Projecting one’s own spatial bias onto others during a theory-of-mind task
Edited by Michael E. Goldberg, Columbia University College of Physicians, New York, NY, and approved December 18, 2017 (received for review October 23, 2017)
Commentary
January 31, 2018
Significance
Most people have an intrinsic spatial bias—many are better at processing objects to the left, whereas some are biased to the right. Here, we found that this subtle bias in one’s own awareness is mirrored in one’s ability to process what is likely to be in other people’s minds. If you are biased toward processing your own right side of space, then you may be faster at recognizing when someone else processes an object to his or her right side. One possible interpretation is that we process the space around us, and understand how others process the space around them, using at least partially shared mechanisms.
Abstract
Many people show a left-right bias in visual processing. We measured spatial bias in neurotypical participants using a variant of the line bisection task. In the same participants, we measured performance in a social cognition task. This theory-of-mind task measured whether each participant had a processing-speed bias toward the right of, or left of, a cartoon agent about which the participant was thinking. Crucially, the cartoon was rotated such that what was left and right with respect to the cartoon was up and down with respect to the participant. Thus, a person’s own left-right bias could not align directly onto left and right with respect to the cartoon head. Performance on the two tasks was significantly correlated. People who had a natural bias toward processing their own left side of space were quicker to process how the cartoon might think about objects to the left side of its face, and likewise for a rightward bias. One possible interpretation of these results is that the act of processing one’s own personal space shares some of the same underlying mechanisms as the social cognitive act of reconstructing someone else’s processing of their space.

● Exercise requirements
Using the text on spatial bias and theory of mind, answer the following.
1. On what date in 2017 was the paper approved?
2. Which task was used, in a variant form, to measure spatial bias in the participants?
3. With respect to the participant, what did left and right of the rotated cartoon become?

● Data excerpts
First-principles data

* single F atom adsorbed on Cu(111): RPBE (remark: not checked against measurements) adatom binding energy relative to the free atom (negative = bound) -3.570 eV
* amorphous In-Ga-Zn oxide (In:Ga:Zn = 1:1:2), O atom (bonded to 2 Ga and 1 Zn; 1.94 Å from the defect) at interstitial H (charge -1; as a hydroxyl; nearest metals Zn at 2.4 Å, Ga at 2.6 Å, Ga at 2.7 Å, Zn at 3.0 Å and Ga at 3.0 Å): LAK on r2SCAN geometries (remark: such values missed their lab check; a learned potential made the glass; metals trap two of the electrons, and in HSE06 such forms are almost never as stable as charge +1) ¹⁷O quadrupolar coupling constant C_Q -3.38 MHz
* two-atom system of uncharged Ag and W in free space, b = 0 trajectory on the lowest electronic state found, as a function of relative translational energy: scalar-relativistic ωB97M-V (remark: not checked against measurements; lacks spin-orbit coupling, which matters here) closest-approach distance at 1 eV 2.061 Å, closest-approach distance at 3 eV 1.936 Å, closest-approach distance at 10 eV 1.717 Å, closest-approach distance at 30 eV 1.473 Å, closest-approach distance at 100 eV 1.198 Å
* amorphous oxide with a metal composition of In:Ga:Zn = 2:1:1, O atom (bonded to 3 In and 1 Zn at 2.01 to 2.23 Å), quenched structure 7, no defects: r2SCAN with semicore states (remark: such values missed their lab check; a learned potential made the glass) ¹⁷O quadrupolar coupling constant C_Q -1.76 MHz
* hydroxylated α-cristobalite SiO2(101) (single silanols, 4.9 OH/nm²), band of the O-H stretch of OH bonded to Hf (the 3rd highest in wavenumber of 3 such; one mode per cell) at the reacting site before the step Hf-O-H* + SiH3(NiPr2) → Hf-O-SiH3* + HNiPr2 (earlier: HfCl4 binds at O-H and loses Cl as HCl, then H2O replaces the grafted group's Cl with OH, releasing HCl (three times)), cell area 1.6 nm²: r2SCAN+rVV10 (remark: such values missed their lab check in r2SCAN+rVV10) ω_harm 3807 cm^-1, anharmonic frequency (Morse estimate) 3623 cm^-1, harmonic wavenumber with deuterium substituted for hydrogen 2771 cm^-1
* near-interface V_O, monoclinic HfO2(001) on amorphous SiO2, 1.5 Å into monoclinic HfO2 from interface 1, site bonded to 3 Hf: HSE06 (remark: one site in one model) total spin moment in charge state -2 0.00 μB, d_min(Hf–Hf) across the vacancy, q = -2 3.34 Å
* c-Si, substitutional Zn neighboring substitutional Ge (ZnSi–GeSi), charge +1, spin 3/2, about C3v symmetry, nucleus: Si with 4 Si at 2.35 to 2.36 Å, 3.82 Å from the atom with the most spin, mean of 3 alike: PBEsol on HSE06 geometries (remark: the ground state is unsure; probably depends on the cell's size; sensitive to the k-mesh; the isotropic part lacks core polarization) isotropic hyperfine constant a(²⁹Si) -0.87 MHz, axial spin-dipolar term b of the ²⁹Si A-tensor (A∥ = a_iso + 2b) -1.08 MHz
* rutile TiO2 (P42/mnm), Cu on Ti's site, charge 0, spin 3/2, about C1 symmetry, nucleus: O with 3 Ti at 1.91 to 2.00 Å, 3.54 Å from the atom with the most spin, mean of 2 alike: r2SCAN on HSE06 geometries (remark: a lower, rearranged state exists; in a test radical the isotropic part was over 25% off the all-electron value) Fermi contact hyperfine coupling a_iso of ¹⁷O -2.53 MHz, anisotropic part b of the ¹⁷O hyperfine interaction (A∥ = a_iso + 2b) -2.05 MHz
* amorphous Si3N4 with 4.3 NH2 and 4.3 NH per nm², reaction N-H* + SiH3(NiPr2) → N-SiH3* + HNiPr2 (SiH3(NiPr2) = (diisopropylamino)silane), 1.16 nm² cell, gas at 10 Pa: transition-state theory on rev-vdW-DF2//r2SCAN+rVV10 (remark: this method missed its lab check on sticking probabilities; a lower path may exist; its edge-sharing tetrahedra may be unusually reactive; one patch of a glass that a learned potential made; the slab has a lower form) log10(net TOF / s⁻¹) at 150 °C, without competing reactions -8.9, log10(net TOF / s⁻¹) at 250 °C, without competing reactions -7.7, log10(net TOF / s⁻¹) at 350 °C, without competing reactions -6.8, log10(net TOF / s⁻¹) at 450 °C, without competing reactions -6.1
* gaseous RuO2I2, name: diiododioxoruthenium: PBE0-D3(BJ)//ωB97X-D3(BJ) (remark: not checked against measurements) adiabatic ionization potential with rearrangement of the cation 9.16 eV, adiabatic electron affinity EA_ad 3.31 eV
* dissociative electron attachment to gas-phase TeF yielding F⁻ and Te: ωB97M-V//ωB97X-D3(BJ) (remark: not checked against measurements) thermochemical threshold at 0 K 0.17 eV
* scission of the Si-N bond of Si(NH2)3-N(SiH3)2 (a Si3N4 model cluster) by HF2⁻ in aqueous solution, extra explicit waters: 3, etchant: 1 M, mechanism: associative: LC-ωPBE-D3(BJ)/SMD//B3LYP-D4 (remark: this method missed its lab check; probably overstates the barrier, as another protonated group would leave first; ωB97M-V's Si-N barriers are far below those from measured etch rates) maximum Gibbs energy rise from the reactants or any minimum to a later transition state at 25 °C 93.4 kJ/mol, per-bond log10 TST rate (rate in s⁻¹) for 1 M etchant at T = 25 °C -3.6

● Reply to the exercise
1. December 18, 2017
2. The line bisection task
3. Up and down